• **Problem to solve**
Of the entries below, return exactly those lines that fall between the one containing "Computed values" and the one containing "Sc2O (P-3m1), (01-12)", the two end lines included.

[Records from a collection]
·····

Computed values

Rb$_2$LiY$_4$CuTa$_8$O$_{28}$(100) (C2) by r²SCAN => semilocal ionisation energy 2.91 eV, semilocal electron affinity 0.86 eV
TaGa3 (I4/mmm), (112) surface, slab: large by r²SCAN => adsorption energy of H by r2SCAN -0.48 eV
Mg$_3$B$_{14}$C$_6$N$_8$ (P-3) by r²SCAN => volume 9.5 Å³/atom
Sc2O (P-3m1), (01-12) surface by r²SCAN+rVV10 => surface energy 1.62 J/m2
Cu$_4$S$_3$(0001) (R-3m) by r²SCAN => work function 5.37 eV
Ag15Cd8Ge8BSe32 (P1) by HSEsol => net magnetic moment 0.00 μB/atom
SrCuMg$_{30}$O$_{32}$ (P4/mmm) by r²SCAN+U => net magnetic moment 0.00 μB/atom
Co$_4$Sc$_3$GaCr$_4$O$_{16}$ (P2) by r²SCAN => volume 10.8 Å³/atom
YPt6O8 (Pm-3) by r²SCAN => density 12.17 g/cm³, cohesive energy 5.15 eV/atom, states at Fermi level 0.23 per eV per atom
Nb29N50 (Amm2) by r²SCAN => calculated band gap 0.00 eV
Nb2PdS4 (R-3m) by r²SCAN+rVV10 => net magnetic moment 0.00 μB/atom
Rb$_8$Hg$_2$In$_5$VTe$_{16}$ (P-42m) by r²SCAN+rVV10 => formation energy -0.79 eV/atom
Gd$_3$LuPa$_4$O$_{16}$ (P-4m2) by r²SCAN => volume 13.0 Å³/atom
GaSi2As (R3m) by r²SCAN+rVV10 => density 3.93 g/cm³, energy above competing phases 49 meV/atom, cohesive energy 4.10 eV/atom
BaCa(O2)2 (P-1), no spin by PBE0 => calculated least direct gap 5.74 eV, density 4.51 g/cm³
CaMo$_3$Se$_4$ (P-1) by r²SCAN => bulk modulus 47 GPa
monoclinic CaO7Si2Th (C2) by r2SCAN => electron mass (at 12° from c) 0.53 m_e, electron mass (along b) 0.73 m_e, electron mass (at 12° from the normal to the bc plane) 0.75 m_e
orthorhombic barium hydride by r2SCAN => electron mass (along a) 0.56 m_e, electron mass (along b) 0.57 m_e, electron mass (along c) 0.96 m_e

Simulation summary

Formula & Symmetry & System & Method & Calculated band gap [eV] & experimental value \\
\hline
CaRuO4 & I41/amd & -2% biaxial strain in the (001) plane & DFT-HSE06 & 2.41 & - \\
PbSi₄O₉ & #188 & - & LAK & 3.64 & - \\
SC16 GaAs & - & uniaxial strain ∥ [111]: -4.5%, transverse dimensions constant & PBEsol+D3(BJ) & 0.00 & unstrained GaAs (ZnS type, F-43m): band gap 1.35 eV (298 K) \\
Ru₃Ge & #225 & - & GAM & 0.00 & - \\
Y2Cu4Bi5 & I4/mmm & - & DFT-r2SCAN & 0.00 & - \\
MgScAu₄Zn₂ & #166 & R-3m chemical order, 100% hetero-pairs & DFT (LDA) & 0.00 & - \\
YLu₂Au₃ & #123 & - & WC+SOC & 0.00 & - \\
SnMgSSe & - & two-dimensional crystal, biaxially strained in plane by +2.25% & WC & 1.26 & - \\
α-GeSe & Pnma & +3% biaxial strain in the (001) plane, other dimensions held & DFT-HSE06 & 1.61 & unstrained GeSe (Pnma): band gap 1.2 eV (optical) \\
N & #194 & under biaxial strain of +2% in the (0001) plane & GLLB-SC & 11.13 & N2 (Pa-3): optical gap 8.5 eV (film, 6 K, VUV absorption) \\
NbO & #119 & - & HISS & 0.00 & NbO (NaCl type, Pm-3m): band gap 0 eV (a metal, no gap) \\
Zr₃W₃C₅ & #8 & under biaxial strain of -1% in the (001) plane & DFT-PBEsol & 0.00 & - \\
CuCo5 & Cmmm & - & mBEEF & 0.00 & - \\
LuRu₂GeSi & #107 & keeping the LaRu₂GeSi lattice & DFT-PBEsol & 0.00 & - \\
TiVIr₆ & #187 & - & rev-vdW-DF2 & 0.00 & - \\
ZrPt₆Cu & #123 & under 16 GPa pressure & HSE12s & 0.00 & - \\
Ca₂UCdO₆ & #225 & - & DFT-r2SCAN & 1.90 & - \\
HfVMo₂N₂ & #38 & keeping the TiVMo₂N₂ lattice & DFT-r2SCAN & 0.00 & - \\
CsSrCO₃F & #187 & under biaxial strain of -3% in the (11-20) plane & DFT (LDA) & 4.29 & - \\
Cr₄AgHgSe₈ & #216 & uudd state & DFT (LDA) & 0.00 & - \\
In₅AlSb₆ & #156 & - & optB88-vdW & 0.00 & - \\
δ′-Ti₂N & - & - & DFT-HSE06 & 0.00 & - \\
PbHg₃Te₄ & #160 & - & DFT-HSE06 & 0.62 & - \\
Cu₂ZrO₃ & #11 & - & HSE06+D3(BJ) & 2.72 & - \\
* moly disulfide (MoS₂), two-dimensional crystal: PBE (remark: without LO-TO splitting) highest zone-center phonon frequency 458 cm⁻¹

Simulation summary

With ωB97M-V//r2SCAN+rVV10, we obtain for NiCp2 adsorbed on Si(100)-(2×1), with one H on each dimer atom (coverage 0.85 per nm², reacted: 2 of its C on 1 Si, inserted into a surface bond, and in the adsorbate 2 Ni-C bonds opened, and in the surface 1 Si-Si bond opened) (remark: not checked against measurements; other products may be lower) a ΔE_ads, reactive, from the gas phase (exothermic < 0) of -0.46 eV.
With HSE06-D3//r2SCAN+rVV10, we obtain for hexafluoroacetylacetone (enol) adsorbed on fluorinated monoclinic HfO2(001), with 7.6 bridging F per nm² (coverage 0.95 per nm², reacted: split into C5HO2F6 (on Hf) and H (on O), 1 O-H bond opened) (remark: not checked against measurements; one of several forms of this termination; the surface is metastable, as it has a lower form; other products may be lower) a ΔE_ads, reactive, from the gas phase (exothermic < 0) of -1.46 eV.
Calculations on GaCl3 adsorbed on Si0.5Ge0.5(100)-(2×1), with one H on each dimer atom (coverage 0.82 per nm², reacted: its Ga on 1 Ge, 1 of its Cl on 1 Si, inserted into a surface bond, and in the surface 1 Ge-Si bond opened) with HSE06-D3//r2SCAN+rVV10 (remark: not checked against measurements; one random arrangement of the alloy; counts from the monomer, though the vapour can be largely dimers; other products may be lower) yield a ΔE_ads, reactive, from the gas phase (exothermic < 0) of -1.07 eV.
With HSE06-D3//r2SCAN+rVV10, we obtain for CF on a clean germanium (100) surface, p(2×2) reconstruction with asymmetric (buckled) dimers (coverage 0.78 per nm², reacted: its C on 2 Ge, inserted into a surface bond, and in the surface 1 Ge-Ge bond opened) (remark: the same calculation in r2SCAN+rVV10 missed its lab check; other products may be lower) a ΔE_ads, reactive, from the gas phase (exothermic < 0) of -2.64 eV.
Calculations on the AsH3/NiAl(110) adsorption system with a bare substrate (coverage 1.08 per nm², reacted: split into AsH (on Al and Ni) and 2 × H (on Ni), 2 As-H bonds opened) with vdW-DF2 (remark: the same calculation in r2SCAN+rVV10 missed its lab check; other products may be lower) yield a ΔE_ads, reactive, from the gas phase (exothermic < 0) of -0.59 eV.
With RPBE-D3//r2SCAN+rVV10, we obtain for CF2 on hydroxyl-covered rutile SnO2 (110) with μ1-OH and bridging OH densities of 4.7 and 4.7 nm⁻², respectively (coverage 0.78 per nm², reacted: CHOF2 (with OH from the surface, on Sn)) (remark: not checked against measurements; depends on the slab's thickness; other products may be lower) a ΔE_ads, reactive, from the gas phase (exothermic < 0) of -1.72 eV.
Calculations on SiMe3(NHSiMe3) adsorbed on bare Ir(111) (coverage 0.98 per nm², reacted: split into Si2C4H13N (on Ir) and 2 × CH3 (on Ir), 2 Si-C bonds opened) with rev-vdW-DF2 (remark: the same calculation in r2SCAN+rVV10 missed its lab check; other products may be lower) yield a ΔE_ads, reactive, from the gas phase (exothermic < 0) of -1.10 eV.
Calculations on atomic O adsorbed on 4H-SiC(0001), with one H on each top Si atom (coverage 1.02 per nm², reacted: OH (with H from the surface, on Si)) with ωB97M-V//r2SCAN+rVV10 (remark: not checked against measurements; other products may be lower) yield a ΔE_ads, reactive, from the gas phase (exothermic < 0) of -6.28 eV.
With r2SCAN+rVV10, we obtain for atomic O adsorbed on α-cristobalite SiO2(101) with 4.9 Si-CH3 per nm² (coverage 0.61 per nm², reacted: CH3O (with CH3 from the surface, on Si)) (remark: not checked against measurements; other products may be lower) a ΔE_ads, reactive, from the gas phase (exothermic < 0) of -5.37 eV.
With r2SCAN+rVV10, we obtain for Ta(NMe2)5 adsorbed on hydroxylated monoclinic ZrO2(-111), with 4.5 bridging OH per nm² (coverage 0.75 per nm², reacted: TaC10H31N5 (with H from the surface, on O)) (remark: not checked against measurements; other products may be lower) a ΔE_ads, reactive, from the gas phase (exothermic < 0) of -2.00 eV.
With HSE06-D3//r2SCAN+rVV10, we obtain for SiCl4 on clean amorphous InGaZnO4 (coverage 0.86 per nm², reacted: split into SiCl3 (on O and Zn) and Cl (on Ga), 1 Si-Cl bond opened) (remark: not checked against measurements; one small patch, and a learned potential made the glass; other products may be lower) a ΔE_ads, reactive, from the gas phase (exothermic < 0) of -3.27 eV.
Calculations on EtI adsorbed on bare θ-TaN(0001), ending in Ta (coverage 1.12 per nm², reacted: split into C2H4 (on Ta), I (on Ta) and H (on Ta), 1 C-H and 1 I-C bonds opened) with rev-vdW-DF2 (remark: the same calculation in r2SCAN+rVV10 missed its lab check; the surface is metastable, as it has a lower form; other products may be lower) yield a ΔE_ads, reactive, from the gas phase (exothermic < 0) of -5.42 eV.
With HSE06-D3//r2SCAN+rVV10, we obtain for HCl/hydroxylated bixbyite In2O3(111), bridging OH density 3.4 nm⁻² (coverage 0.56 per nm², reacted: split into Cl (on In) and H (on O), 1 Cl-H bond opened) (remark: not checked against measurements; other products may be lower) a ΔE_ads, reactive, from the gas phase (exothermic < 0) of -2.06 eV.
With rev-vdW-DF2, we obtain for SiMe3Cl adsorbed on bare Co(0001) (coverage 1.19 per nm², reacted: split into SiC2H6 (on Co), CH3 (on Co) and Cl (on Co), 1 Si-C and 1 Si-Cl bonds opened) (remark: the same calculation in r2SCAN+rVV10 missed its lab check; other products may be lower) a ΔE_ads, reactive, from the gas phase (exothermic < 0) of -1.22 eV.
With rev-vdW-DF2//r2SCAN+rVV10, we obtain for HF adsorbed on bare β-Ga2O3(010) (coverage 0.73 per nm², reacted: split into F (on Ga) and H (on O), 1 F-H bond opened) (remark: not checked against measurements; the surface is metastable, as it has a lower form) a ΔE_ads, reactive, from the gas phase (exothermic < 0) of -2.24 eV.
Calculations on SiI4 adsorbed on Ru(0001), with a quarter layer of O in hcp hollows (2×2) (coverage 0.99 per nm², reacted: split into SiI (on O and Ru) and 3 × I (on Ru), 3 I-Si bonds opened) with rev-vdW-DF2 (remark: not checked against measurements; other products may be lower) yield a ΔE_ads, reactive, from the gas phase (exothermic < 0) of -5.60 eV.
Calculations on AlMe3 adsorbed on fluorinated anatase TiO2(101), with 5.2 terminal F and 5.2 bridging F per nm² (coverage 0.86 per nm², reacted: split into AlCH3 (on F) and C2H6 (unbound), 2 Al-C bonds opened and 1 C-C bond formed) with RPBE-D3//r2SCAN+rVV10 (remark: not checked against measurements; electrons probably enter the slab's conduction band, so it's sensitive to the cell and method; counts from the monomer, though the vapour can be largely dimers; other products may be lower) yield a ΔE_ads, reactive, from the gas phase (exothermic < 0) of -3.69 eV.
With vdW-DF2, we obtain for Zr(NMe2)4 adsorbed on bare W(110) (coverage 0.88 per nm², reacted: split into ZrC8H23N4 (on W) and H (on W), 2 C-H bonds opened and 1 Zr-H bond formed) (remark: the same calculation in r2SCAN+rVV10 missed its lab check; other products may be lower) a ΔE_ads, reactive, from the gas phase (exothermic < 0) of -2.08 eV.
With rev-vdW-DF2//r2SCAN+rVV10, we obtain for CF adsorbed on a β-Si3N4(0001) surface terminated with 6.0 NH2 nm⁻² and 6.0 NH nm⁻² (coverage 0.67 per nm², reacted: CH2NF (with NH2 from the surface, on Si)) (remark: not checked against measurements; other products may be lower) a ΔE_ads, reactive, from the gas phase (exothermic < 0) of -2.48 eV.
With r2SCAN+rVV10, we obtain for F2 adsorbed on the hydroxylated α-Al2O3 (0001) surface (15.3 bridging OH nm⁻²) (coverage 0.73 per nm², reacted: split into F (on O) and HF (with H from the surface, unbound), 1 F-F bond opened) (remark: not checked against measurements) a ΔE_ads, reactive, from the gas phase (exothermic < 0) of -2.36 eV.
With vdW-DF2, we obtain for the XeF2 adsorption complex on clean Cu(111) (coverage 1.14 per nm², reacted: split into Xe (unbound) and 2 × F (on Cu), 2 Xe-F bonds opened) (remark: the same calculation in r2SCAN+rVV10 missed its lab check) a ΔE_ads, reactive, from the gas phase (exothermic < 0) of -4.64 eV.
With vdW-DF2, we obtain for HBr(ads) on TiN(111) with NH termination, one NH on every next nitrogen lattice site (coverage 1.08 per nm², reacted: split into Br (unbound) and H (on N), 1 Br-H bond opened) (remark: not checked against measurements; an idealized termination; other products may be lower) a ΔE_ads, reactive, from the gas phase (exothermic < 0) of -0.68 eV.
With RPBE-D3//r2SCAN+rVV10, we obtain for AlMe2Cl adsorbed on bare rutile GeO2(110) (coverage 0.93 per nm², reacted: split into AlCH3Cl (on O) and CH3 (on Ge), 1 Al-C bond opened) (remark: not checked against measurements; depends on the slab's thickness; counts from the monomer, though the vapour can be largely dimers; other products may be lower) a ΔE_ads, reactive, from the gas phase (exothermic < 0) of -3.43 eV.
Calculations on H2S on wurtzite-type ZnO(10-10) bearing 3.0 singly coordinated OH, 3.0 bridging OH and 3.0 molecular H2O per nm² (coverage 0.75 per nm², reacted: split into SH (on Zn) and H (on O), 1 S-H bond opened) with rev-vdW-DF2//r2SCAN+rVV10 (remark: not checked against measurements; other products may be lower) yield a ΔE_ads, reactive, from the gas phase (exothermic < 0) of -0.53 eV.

·····

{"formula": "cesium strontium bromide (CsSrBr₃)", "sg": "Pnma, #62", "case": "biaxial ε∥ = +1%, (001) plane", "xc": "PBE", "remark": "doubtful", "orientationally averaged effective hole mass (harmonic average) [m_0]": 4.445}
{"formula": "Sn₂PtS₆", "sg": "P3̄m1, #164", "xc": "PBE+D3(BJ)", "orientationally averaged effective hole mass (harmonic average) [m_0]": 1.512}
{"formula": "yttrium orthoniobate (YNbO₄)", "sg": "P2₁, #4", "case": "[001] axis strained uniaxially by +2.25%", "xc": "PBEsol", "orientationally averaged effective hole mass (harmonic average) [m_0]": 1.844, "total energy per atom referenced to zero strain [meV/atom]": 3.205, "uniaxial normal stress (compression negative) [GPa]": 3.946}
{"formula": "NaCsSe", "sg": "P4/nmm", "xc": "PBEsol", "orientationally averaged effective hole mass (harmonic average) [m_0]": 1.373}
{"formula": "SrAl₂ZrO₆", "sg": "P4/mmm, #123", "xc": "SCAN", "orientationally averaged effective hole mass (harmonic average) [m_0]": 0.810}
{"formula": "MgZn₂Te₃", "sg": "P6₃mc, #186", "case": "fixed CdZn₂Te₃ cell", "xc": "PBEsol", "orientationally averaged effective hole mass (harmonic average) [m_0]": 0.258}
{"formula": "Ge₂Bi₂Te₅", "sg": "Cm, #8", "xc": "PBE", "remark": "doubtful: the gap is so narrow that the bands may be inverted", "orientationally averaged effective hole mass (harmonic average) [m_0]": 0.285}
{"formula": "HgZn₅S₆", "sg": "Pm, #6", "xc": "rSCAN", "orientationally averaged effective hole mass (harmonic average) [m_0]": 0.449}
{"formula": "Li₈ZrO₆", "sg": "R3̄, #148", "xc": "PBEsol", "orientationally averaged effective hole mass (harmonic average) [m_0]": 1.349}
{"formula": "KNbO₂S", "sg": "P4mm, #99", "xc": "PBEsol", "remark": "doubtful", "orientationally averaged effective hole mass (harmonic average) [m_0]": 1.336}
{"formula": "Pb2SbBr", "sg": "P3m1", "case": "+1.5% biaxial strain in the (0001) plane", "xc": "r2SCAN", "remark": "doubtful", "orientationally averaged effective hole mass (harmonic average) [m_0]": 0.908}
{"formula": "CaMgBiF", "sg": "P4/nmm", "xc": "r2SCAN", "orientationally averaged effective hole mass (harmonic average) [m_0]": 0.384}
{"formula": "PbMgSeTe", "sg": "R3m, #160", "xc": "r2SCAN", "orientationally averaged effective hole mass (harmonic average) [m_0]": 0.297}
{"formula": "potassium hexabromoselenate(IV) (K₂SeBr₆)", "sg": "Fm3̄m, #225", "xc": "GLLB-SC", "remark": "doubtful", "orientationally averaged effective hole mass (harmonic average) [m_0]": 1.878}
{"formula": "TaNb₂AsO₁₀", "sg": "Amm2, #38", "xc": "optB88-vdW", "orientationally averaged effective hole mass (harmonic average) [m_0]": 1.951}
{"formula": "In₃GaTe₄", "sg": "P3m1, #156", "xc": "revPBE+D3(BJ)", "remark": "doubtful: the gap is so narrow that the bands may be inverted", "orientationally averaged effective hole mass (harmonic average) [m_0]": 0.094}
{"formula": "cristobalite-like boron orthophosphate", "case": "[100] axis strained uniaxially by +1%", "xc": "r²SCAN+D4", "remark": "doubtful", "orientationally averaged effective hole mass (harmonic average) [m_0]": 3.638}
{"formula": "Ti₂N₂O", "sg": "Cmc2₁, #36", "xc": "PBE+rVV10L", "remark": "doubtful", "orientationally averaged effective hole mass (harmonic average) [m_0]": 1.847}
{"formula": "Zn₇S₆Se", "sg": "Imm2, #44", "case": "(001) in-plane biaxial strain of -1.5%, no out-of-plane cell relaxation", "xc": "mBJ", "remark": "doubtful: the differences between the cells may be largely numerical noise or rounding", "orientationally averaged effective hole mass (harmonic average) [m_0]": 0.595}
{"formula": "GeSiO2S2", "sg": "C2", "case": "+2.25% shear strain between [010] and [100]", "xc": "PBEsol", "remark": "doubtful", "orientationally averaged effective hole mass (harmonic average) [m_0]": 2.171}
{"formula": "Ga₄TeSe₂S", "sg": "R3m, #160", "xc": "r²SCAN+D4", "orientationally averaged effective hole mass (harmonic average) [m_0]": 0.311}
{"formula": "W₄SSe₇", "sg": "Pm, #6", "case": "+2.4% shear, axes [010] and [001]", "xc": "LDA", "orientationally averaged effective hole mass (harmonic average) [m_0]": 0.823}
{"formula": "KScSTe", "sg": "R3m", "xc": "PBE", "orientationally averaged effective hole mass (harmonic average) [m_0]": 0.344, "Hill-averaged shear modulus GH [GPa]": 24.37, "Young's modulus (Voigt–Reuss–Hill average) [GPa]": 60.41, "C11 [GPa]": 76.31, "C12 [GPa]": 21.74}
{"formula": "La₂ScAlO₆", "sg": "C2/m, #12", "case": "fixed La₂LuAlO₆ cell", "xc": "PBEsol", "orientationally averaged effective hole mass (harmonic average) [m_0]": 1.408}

·····

• **Written answer**
Computed values

Rb$_2$LiY$_4$CuTa$_8$O$_{28}$(100) (C2) by r²SCAN => semilocal ionisation energy 2.91 eV, semilocal electron affinity 0.86 eV
TaGa3 (I4/mmm), (112) surface, slab: large by r²SCAN => adsorption energy of H by r2SCAN -0.48 eV
Mg$_3$B$_{14}$C$_6$N$_8$ (P-3) by r²SCAN => volume 9.5 Å³/atom
Sc2O (P-3m1), (01-12) surface by r²SCAN+rVV10 => surface energy 1.62 J/m2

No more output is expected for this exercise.